**What the exercise asks:** Each entry listed below should be reproduced word for word.

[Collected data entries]
*** Begin section ***

DFT results

## BDyPRu2 (Cmcm)
MACE-MPA-0 (machine-learned potential) results
mean atomic volume: 15.1 Å^3/atom

## YFeGa (P4/nmm)
r2SCAN meta-GGA results
mean atomic volume: 18.8 Å^3/atom

## C28H18N2O2 (P21/c), under 4.5 GPa
r2SCAN+D3(BJ) results
mean atomic volume: 7.7 Å^3/atom
measured: C28H18N2O2 (P21/c) at ambient pressure: volume 9.75 Å³/atom (296 K, diffraction)

## BiC4Gd4Sb (P4/mmm)
HSE06 hybrid DFT results
mean atomic volume: 20.7 Å^3/atom

## C4H12F4O2Se2Sn2 (P-1), +2.4% uniaxial strain along [100]
rVV10 results
mean atomic volume: 12.0 Å^3/atom

## BiNa2Rb (Fm-3m)
WC results
mean atomic volume: 32.1 Å^3/atom

## PbZnSe2 (C2/m)
DFT (PBEsol) results
mean atomic volume: 23.3 Å^3/atom

## Pd2Pt4Ge3 (Amm2), +1% uniaxial strain along [010]
DFT (PBEsol) results
mean atomic volume: 15.1 Å^3/atom

## tin(IV) sulfide (R-3m)
r2SCAN+D3(BJ) results
mean atomic volume: 23.0 Å^3/atom

## PdAl2 (Fm-3m), at 4 GPa
HSE06 hybrid DFT results
mean atomic volume: 16.6 Å^3/atom

## CuSnSi2O6 (R-3)
rev-vdW-DF2 results
mean atomic volume: 10.7 Å^3/atom

## zinc metatitanate (R-3)
r2SCAN meta-GGA results
mean atomic volume: 10.5 Å^3/atom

*** End section ***

**Reply:**
DFT results

## BDyPRu2 (Cmcm)
MACE-MPA-0 (machine-learned potential) results
mean atomic volume: 15.1 Å^3/atom

## YFeGa (P4/nmm)
r2SCAN meta-GGA results
mean atomic volume: 18.8 Å^3/atom

## C28H18N2O2 (P21/c), under 4.5 GPa
r2SCAN+D3(BJ) results
mean atomic volume: 7.7 Å^3/atom
measured: C28H18N2O2 (P21/c) at ambient pressure: volume 9.75 Å³/atom (296 K, diffraction)

## BiC4Gd4Sb (P4/mmm)
HSE06 hybrid DFT results
mean atomic volume: 20.7 Å^3/atom

## C4H12F4O2Se2Sn2 (P-1), +2.4% uniaxial strain along [100]
rVV10 results
mean atomic volume: 12.0 Å^3/atom

## BiNa2Rb (Fm-3m)
WC results
mean atomic volume: 32.1 Å^3/atom

## PbZnSe2 (C2/m)
DFT (PBEsol) results
mean atomic volume: 23.3 Å^3/atom

## Pd2Pt4Ge3 (Amm2), +1% uniaxial strain along [010]
DFT (PBEsol) results
mean atomic volume: 15.1 Å^3/atom

## tin(IV) sulfide (R-3m)
r2SCAN+D3(BJ) results
mean atomic volume: 23.0 Å^3/atom

## PdAl2 (Fm-3m), at 4 GPa
HSE06 hybrid DFT results
mean atomic volume: 16.6 Å^3/atom

## CuSnSi2O6 (R-3)
rev-vdW-DF2 results
mean atomic volume: 10.7 Å^3/atom

## zinc metatitanate (R-3)
r2SCAN meta-GGA results
mean atomic volume: 10.5 Å^3/atom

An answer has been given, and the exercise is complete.